In the second exhibit we studied an example of a Chinese cultural perspective on an English landscape. But what happens when the English travel to other lands? In this exhibit we look at some English views of their own colonial possessions around the globe. Consider first Canada, a country as different from England as can be imagined: a vast country of rugged terrain and harsh light, of brilliant, fiery colours in autumn and of white on white on grey gloom and foreboding in the long winter. Yet if we look at the paintings of colonial Canada, we often find what appears to be a land with a damp, mild climate, planted with familiar (to English eyes) deciduous trees. In most of these pictures one can easily identify the stylistic devices and techniques learned in Europe and transported to the colonies.
3.2
Thomas Davies, A View of Montreal in Canada, 1762
Watercolour, 35.3 x 53.5 cm
National Gallery of Canada, Ottawa
[Davies] has done everything possible to transform the scene into a picturesque bit of British parkland. The couple are posed under two trees on the island, which form an arbour above them. Vines ... soften the effect ... The city of Montreal, just captured by Davies with British troops two years before, is rendered accurately enough ... but we might think we were along some English riverbank . .. Indeed, the two natives paddling their canoe along the shore may very well have been added as an afterthought, for the express purpose of situating the picture in the New World.
Barry Lord, 1974
3.3
Thomas Davies, On the River La Puce, 1789
Watercolour, 34 x 51.6 cm
National Gallery of Canada, Ottawa
Although trained in the 'objective' techniques of topographical painting (used for purposes of military reconnaissance) and although a keen botanist, twenty five years later Davies' style, while more vivid and experimental, still had not come to terms with the Canadian environment. Here he manages to capture the rampant growth of Canadian spring, but the quasi-tropical plant forms and habits of growth are a complete failure.
3.4
James Edward Hervey MacDonald, Algoma waterfall, (detail), 1920
Oil on canvas, 76.3 x 88.5 cm
The McMichael Canadian Collection
Gift of Col. R.S. McLaughlin
European hegemony in landscape painting was finally replaced in the twentieth century by a distinctively Canadian way of seeing the natural environment. At the very time that a national political identity was being forged, the first national 'school' of painters, the Group of Seven, was formed under the influence of the work of Tom Thomson. These artists challenged the European techniques which failed to capture much of what Canadians value in their landscape.

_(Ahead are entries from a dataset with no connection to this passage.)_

# Estimates from a network trained on simulations for possibly hypothetical materials (not simulated directly)

Calculations on the AlGaN (Al fraction 0.875)/In0.25Al0.5Ga0.25N heterojunction, strained to ZnO (10−10) with ML-HSE06 with spin–orbit coupling (remark: this method failed a lab check) yield a barrier height for electrons going from Al0.875Ga0.125N to In0.25Al0.5Ga0.25N of -1.0 eV.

# Approximate values from a learned model for possibly hypothetical materials (not calculations)

Crystal, Space group, Functional, Result
C3H3AgN2O3S, P21/c, ML-HSE06 hybrid DFT, estimated band gap 4.57 eV
Co6O11F, C2, ML-r2SCAN+U, plasma frequency 0.80 eV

{"compound": "Na₅TcO₆", "space_group": "Cm, monoclinic", "method": "ML-r2SCAN", "shear modulus [GPa]": 32}
{"compound": "NiTe₆O₁₃", "space_group": "R3̄, rhombohedral", "method": "ML-r2SCAN+U", "shear modulus [GPa]": 32}
{"compound": "Ca₂Rh₃P₃", "space_group": "Pmmn, orthorhombic", "method": "ML-r2SCAN", "shear modulus [GPa]": 61}
{"compound": "NaAu₂Zn₄", "space_group": "P4₂/mnm, tetragonal", "method": "ML-r2SCAN", "shear modulus [GPa]": 20}
{"compound": "Ba₅YTe₆", "space_group": "C2/m, monoclinic", "method": "ML-r2SCAN+rVV10", "shear modulus [GPa]": 21}
{"compound": "TiSbO4", "space_group": "C2/m", "method": "ML-r2SCAN+rVV10", "shear modulus [GPa]": 83}
{"compound": "LaNb14In6Ni18Ru7", "space_group": "P4/mbm", "method": "ML-r2SCAN", "shear modulus [GPa]": 72}
{"compound": "Ni2TeO5", "space_group": "C2/c", "method": "ML-r2SCAN", "shear modulus [GPa]": 77}
{"compound": "Ca₆PdGa₅", "space_group": "P4̄m2, tetragonal", "method": "ML-r2SCAN", "shear modulus [GPa]": 24}
{"compound": "Sr₂₄VW₇O₄₈", "space_group": "P1, triclinic", "method": "ML-r2SCAN", "shear modulus [GPa]": 48}
{"compound": "SrNi₄O₈", "space_group": "R3̄m, rhombohedral", "method": "ML-r2SCAN", "shear modulus [GPa]": 52}
{"compound": "La₃Pd₂Ga", "space_group": "Cmcm, orthorhombic", "method": "ML-r2SCAN", "shear modulus [GPa]": 14}
{"compound": "La3Be3Ge2SbO14", "space_group": "P-1", "method": "ML-r2SCAN", "shear modulus [GPa]": 64}
{"compound": "SrRh₂Zn₄", "space_group": "P3̄m1, trigonal", "method": "ML-r2SCAN", "shear modulus [GPa]": 26}
{"compound": "Cs4PH2Br3", "space_group": "Fmm2", "method": "ML-r2SCAN", "shear modulus [GPa]": 5}
{"compound": "AuBaIn2", "space_group": "Fm-3m", "method": "ML-r2SCAN", "shear modulus [GPa]": 12}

compound & method & remark & result \\
\hline
Hg0.5625Zn0.3125Mg0.125Se/InP interface, pseudomorphic on InP(001) & ML-HSE06 + SOC & this method failed a lab check & valence-band edge of Hg0.5625Zn0.3125Mg0.125Se above that of InP 0.0 eV \\
Al0.75Ga0.25As0.5625Sb0.4375/InSb on InP(001) & ML-HSE06 + SOC & this method failed a lab check & valence-band edge of Al0.75Ga0.25As0.5625Sb0.4375 above that of InSb -1.1 eV \\
AlxGa1−xAs (x = 0.125)/In0.5Ga0.5As0.75P0.25 interface, pseudomorphic on InP(110) & ML-HSE06 + SOC & this method failed a lab check & valence-band edge of Al0.125Ga0.875As above that of In0.5Ga0.5As0.75P0.25 0.1 eV \\
In0.125Al0.6875Ga0.1875N/AlN interface, pseudomorphic on GaN(10−10) & ML-HSE06 + SOC & this method failed a lab check & valence-band edge of In0.125Al0.6875Ga0.1875N above that of AlN 0.3 eV \\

ML estimates for possibly hypothetical materials (not first-principles results)

Crystal  Theory  Remark  Estimated Tauc optical gap [eV]
amorphous Ge0.37Te0.27Se0.36  ML-r2SCAN with HSE06's shift  a learned potential made the glass; this method failed a lab check  0.80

{"formula": "Fe (110) deposited on BeO (10−10) (wurtzite structure)", "xc": "ML-r²SCAN+rVV10", "remark": "this method failed a lab check", "work of separation [J m⁻²]": 1.09}
{"formula": "Li2Zn3O4", "sg": "C2/m, #12", "xc": "ML-r²SCAN+U", "bulk modulus K [GPa]": 106}
{"formula": "CrF2", "sg": "C2/m", "case": "(001) surface, from the bulk band edges", "xc": "ML-r²SCAN+U+rVV10", "ionization potential (IP) [eV]": 5.56}
{"formula": "V (110) deposited on Ca-terminated CaSnO3 (010) (orthorhombic perovskite structure)", "xc": "ML-r²SCAN+rVV10 with HSE06 band edges", "electron injection barrier [eV]": -0.06}
{"formula": "(110)-oriented Li3Zn3Ge5 surface", "sg": "P-42m, #111", "xc": "ML-r²SCAN+rVV10", "γ_surf [J m⁻²]": 0.81}
{"formula": "(103)-oriented RaPa4O10 surface", "sg": "I4/mmm, #139", "xc": "ML-r2SCAN", "γ_surf [J m⁻²]": 0.95}
{"formula": "NaGeOsO5", "sg": "C2/c", "xc": "ML-r2SCAN", "ε(0)": 21.2}
{"formula": "ScCu2Ga/F-terminated diamond (111)", "xc": "ML-r2SCAN", "interfacial energy γ [J m⁻²]": -4.97}
{"formula": "Pb2HfSe4", "sg": "Pbam, #55", "xc": "ML-HSE06", "predicted bandgap energy [eV]": 1.38}
{"formula": "K3Rb2Sn5Sb5", "sg": "P6_3mc, #186", "xc": "ML-r2SCAN", "remark": "without LO-TO splitting", "maximum zone-center phonon frequency (no LO-TO splitting) [cm-1]": 192}
{"formula": "Nb4TaC2", "sg": "Cmcm", "xc": "ML-PBEsol", "ΔH_f [eV per atom]": -0.48}
{"formula": "NaCaPd6", "sg": "P6_3/mmc, #194", "xc": "ML-r2SCAN", "ΔH_f [eV per atom]": -0.30}
{"formula": "CaPdMo2O7", "sg": "P-1, #2", "xc": "ML-HSE06", "electronic part of the relative permittivity (ε_el)": 5.61}
{"formula": "amorphous Si26Ge21Se42Te11", "xc": "ML-r²SCAN+D3", "remark": "a learned potential made the glass", "energy of formation [eV per atom]": -0.16}
{"formula": "interface of InxGa1−xP (x = 0.75) with GaAs1−xPx (x = 0.5625), coherently strained to (110)-oriented InP", "xc": "ML-HSE06 + SOC", "remark": "this method failed a lab check", "CBM of GaAs0.4375P0.5625 relative to In0.75Ga0.25P [eV]": -0.04}
{"formula": "Al7Cu12RhO24", "sg": "C2/m, #12", "xc": "ML-r2SCAN", "isotopically pure average lattice thermal conductivity at 300 K (r2SCAN, BTE) [W/m·K]": 13.4}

{"compound": "monoclinic CuSc2Se2S2", "space_group": "C2", "method": "ML-r2SCAN+rVV10", "bulk elastic modulus [GPa]": 68}
{"compound": "AgNbO3/KTa0.25Nb0.75O3 heterostructure, pseudomorphic on SrTiO3(001)", "method": "an ML model of a dielectric-dependent hybrid with spin–orbit coupling", "remark": "this method failed a lab check", "Ev(first layer) - Ev(second layer) [eV]": 0.92}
# ML estimates for real and hypothetical materials (not calculations)

## SrMgSi2S6 in C2/c
ML-r2SCAN+U and HSE06 results
electronic permittivity: 4.60

## tetragonal La2RhSe16Te3Tl12 in I4/m, tetragonal
ML-r2SCAN+rVV10 results
shear modulus: 17.9 GPa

ML estimates for real and hypothetical materials (not first-principles results).

| Compound | Symmetry | System | Functional | Remark | Result |
|---|---|---|---|---|---|
| C$_{9}$H$_{14}$Cl$_{2}$N$_{4}$ | P2$_{1}$/m, monoclinic | - | ML-DFT-HSE06 | - | predicted band gap 4.44 eV |
| MgSc2Se4 | Cmcm | - | ML-DFT-HSE06 | - | electronic permittivity 7.40 |
| Zr$_{7}$N$_{8}$ | P$\bar{3}$m1, trigonal | (10$\bar{1}$2) surface | ML-DFT-r2SCAN | - | work function 2.77 eV |
| Fm-3m RbF(100) on P63/m Si3N4(0001) | - | - | ML-r²SCAN+rVV10 | this method failed a lab check | work of separation 1.80 J/m² |
| melt-quenched amorphous titanium tantalum aluminum oxide (Ta/(Ti+Ta+Al) = 0.22, Al/(Ti+Ta+Al) = 0.03) | - | - | ML-DFT-r2SCAN | a learned potential made the glass | formation energy -2.71 eV/atom |
| Zr4TiTe8 | C2/m | (001) surface | ML-r²SCAN+rVV10 | - | surface energy 0.49 J/m² |
| Al$_{0.5625}$Ga$_{0.4375}$As$_{0.875}$Sb$_{0.125}$/InAs$_{1-x}$P$_{x}$ (x = 0.625) grown on GaAs(001) | - | - | ML-HSE06 + SOC | this method failed a lab check | hole barrier from the first layer into the second -0.03 eV |
| BiInSe$_{3}$ | P4$_{2}$/mnm, tetragonal | - | ML-r²SCAN+rVV10 | - | mean electron effective mass 0.265 electron masses |
| ZnHfN2 | P3m1 | temperature: 300 | ML-DFT-r2SCAN | - | mean lattice thermal conductivity with one isotope of each element at 300 K by the Boltzmann equation in r2SCAN 9.0 W/(m K) |
| Al$_{2}$GeTe | Im$\bar{3}$m, cubic | germanium on the tellurium site (GeTe) | an ML model of the study of a defect (r²SCAN, against HSE06's band edges) | further charges may be stable | defect's formation energy in mid-gap, under the growth that favours it 1.05 eV |
| ZnGa$_{2}$Te$_{3}$Se | P1, triclinic | - | ML-r²SCAN and r²SCAN+rVV10 | - | electronic permittivity 8.5 |
| VRu/amorphous Al$_{2}$O$_{3}$ gate stack | - | - | ML-DFT-r2SCAN | a learned potential made the glass; this method failed a lab check | effective work function 4.15 eV |
| O$_{12}$H$_{9}$F$_{6}$Np$_{4}$Sb | P2$_{1}$, monoclinic | - | ML-r²SCAN+rVV10 | - | hole mass 34 m_e |
| Li4CaAs2 | R-3m | - | ML-r²SCANh | - | predicted band gap 1.82 eV |
| SbAsS$_{3}$ | Pnma, orthorhombic | interstitial silver (Ag$_\text{i}$) | an ML model of the study of a defect (r²SCAN+rVV10, against HSE06's band edges) | further charges may be stable | defect's formation energy in mid-gap, under the growth that favours it 0.53 eV |
| Ba2PtO2 | I4/mmm | interstitial H | an ML model of the study of a defect (r²SCAN, against HSE06's band edges) | further charges may be stable | defect's formation energy in mid-gap, under the growth that favours it 0.71 eV |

Learned estimates of DFT results for real and hypothetical materials (not first-principles results).

We ran ML-r2SCAN+rVV10 on IrGe4 (10-11) [P3121] on top of Ca4Sb2O (001) [I4/mmm] (remark: this method failed a lab check) and found that its work per unit area to separate the interface into two free surfaces is 1.07 J/m2. When P63/mmc SrAgP(10-14) on Fm-3m HoAs(100) is calculated with ML-r2SCAN+rVV10 (remark: this method failed a lab check), the work per unit area to separate the interface into two free surfaces is 1.01 J/m2. We ran ML-r2SCAN+rVV10 on Cu (110) [Fm-3m] on top of MoS2 (0001) [P63/mmc] (remark: this method failed a lab check) and found that its work per unit area to separate the interface into two free surfaces is 1.09 J/m2. We ran ML-r2SCAN+rVV10 on NiSi (111) [Pnma] on top of CaCl2 (100) [Pnnm] (remark: this method failed a lab check) and found that its work per unit area to separate the interface into two free surfaces is 0.54 J/m2. We ran ML-r2SCAN+rVV10 on Rb3AuO (100) [Pm-3m] on top of BSb (100) [F-43m], lattice match 2 (remark: this method failed a lab check) and found that its work per unit area to separate the interface into two free surfaces is 1.20 J/m2. When LaRu2 (111) [Fd-3m] on top of V2AlC (0001) [P63/mmc] is calculated with ML-r2SCAN+rVV10 (remark: this method failed a lab check), the work per unit area to separate the interface into two free surfaces is 3.16 J/m2. We ran ML-r2SCAN+rVV10 on Co (110) [Fm-3m] on top of Ge2Sb2Te5 (0001) [P-3m1] (remark: this method failed a lab check) and found that its work per unit area to separate the interface into two free surfaces is 1.87 J/m2. When KMgF3 (110) [Pm-3m] on top of MgGeN2 (010) [Pna21] is calculated with ML-r2SCAN+rVV10 (remark: this method failed a lab check), the work per unit area to separate the interface into two free surfaces is 1.13 J/m2.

ML-r2SCAN+rVV10 predicts that the (11-2) surface of Sn4Se3S5 (space group No. 8) (from the bulk band edges) has an ionization energy of 6.38 eV.

ML-HSE06 gives the (001) surface of CdAl2SiSb4 (space group No. 121) (from the bulk band edges) an ionization energy of 5.06 eV.

ML-HSE06 gives the (01-12) surface of SrZr(BO3)2 (space group No. 167) (from the bulk band edges) an ionization energy of 8.29 eV.

ML-HSE06 gives the (11-22) surface of KLiPdF6 (space group No. 149) (from the bulk band edges) an ionization energy of 9.94 eV.

ML-r2SCAN+U gives the (041) surface of Na2AgCr2O8 (space group No. 12) (from the bulk band edges) an ionization energy of 6.88 eV.

ML-r2SCAN gives the (10-13) surface of Ga12O17 (space group No. 194) (from the bulk band edges) an ionization energy of 6.68 eV.

ML-r2SCAN+rVV10 predicts that the (21-31) surface of AuIrSe2 (space group R-3m) (from the bulk band edges) has an ionization energy of 5.50 eV.

ML-HSE06 predicts that the (001) surface of Al2Si2O7 (space group No. 15) (from the bulk band edges) has an ionization energy of 8.69 eV.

ML-r2SCAN meta-GGA gives amorphous Zn39Sn29Si21In11 oxide (remark: a learned potential made the glass) a DC dielectric constant of 11.9.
A fitted model's guesses for possibly hypothetical materials (not simulated directly)

We ran ML-r²SCAN+rVV10 on amorphous bismuth tellurium oxide (Te/(Bi+Te) = 0.44) (remark: a learned potential made the glass) and found that its energy of formation ΔEf is -1.2 eV per atom.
According to ML-r²SCAN and r²SCAN+rVV10, C5H11F3N2 in P-1, triclinic has a highest polar LO phonon frequency of 3441 1/cm.
At the ML-DFT-r2SCAN level, SrFeRuB2 in I-4m2, tetragonal shows a R at λ = 450 nm of 34.6 %.
At the ML-DFT-r2SCAN level, Li30Mg2Sc3Zn in Pmmm, orthorhombic shows a net magnetic moment μ of 0.001 μ_B/atom.
According to ML-r²SCAN+rVV10, tantalum dioxychloride in Cmcm, orthorhombic has a density of states effective mass of holes of 5.9 m0.
According to ML-DFT-r2SCAN, GaLa5Rh6 in P2/m, monoclinic has an ε″ (interband, 2 eV) of 17.9.
According to ML-r²SCAN+rVV10, FrRbWSe4 in P21/m, monoclinic has a density of states effective mass for electrons of 1.91 m0.
At the ML-DFT-r2SCAN level, Zr3Mn4Ge4 in Immm, orthorhombic shows a bulk modulus of elasticity of 114 GPa.
According to ML-DFT-r2SCAN, Zn2InSn in Amm2, orthorhombic has a fraction of daylight transmitted by a 10-nm-thick film of 11.0 %.
According to ML-DFT-r2SCAN, V3Fe3Sn4 in P-1, triclinic has an elastic modulus c44 of 49.9 GPa.
At the ML-r²SCAN+rVV10 level, TlBiO2 in Imm2, orthorhombic shows an ω_max of 565 1/cm.
According to ML-r²SCAN+rVV10, YAg3P2 in P4/nmm, tetragonal has a total DOS at the Fermi energy of 0.085 per eV per atom.
According to ML-DFT-r2SCAN, Na2AgIrF8 in P2/m, monoclinic has an electron effective mass along [001] of 12.5 m0.
According to ML-DFT-HSE06, a gold substitutional on copper in copper selenophosphate in I-42m, tetragonal (remark: further charges may be stable) has a (+1/0) defect level below the bottom of the conduction band of 0.63 eV.
At the ML-r²SCAN shifted to the HSE06 gap level, Y6MnGe2S14 in P3, trigonal shows a birefringence Δn at 589 nm of 0.0239.
According to ML-r²SCAN shifted to the HSE06 gap, AgVCl6 in R-3 has a birefringence Δn at 589 nm of 0.61.
According to ML-DFT-r2SCAN, Zr2CrRh in P4/mmm, tetragonal has a smallest eigenvalue of the unscreened plasma frequency tensor of 3.30 eV.
According to ML-r²SCAN and PBEsol+U, Li2Sc2Cr8BS17 in F-43m has a highest piezoelectric d constant for shear deformation of 3.8 pC/N.
At the ML-r²SCAN+rVV10 level, amorphous yttrium silicon oxide (Si/(Y+Si) = 0.43) (remark: a learned potential made the glass) shows a mean bond distance of 2.102 Å.
According to ML-DFT-r2SCAN, Zn3AsTe2 in Imm2, orthorhombic has a product of electrical resistivity ρ and carrier mean free path λ of 27.7 ×10⁻¹⁶ Ω m².
At the ML-DFT-r2SCAN level, AlZnFe2TcO7 in P63 shows a Young's modulus of 191 GPa.
At the ML-r²SCAN+U level, Tl3MnV2F9 in P-3m1 shows a density of states effective mass of holes of 35.7 m0.
At the ML-DFT-r2SCAN level, Al3O4At in R-3 shows a splitting of the top two valence bands of 0.168 eV.
According to ML-DD-r²SCANH with spin-orbit coupling, Zn3HgTe4 in P-43m, cubic has a smallest vertical gap relative to the band gap E_g, both from DD-r2SCANH of 0.000 eV.
According to ML-r²SCAN+U, BaFeIO6 in P312, trigonal has a longitudinal elastic wave velocity (v_l) of 5.33 km/s.
At the ML-DFT-r2SCAN level, TlAg3TiO4 in P-1 shows an elastic modulus c44 of 15.0 GPa.
At the ML-DFT-r2SCAN level, Nd5Mg5Co6Ni4C10 in P-4m2, tetragonal (remark: 4f moments left out) shows a Fermi-level spin polarization magnitude of 0.5 %.
According to ML-r²SCAN+U, SrFe3As2PO12 in P-42c, tetragonal has a band gap pressure coefficient of -6 meV/GPa.
At the ML-r²SCAN+U shifted to the HSE06 gap level, MgFeCr2O8 in C2/m, monoclinic shows a n_∞ of 2.54.
According to ML-DFT-r2SCAN, CuTa3S6 in P63/mcm, hexagonal has a v_t of 2.37 km/s.
According to ML-r²SCAN+rVV10, Mg3Po3Ge5Rh4 in Pmm2, orthorhombic has an ε″ (interband, 1.25 eV) of 17.5.
At the ML-DFT-r2SCAN level, Pt4SnSb3 in Pmm2, orthorhombic shows a R at λ = 550 nm of 61.9 %.
According to ML-r²SCAN+rVV10 with HSE06 band edges, P-3m1 La2O2S(0001) on P-3m1 CaI2(0001) has a CBO (La2O2S − CaI2) of 1.26 eV.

Q: What does ML-r2SCAN+rVV10 give for rhombohedral TmYbO5 in R-3m?
A: The ΔEf is -2.54 eV per atom.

| formula | space group | case | theory | remark | result |
|---|---|---|---|---|---|
| Mo (110)/single-layer MoTe2 junction | - | - | ML-r²SCAN+rVV10 with HSE06 band edges | this method failed a lab check | electron injection barrier 0.65 eV |
| K0.5Ag0.5NbO3/SrTiO3 on SrTiO3(001) | - | - | an ML model of a dielectric-dependent hybrid with spin–orbit coupling | this method failed a lab check | valence band step from SrTiO3 to K0.5Ag0.5NbO3 0.26 eV |
| triclinic Na2Al2Te3S(10-2) surface | P1, #1 | - | ML-DFT-r2SCAN | - | surface formation energy 0.34 J/m² |
| orthorhombic TaPt | Cmmm, #65 | Pt–Ta antisite pair, charge: 0 | ML-DFT-r2SCAN | - | E_f (close antisite pair) 2.25 eV |
| cubic Cr (chromium) | Im-3m, #229 | single sulfur impurity atom | ML-DFT-r2SCAN | - | E_sol relative to the pure solute element 1.29 eV |
| Pm-3m Ca3PN(110) on Fm-3m MgO(100) | - | - | ML-r²SCAN+rVV10 with HSE06 band edges | - | valence band step from MgO to Ca3PN 4.14 eV |
| tetragonal Sr3NiRh11 | P4/mmm, #123 | - | ML-DFT-r2SCAN | - | formation energy per atom -0.04 eV per atom |
| trigonal Mg2In9Ga4Pt3 | P312, #149 | - | ML-DFT-r2SCAN | - | ωp 4.56 eV |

The birth of a national landscape art in Canada, perhaps paradoxically, meant replacing a 'naturalism’, derived from tired European formulae, with a 'realism' that was thought truer to nature in its play of light and colour, mood, movement and form. For someone unfamiliar with the Canadian countryside, the canvasses of the first national 'school’, the Group of Seven, might be thought to lean to abstraction, yet for Canadians their great strength is their faithfulness to nature.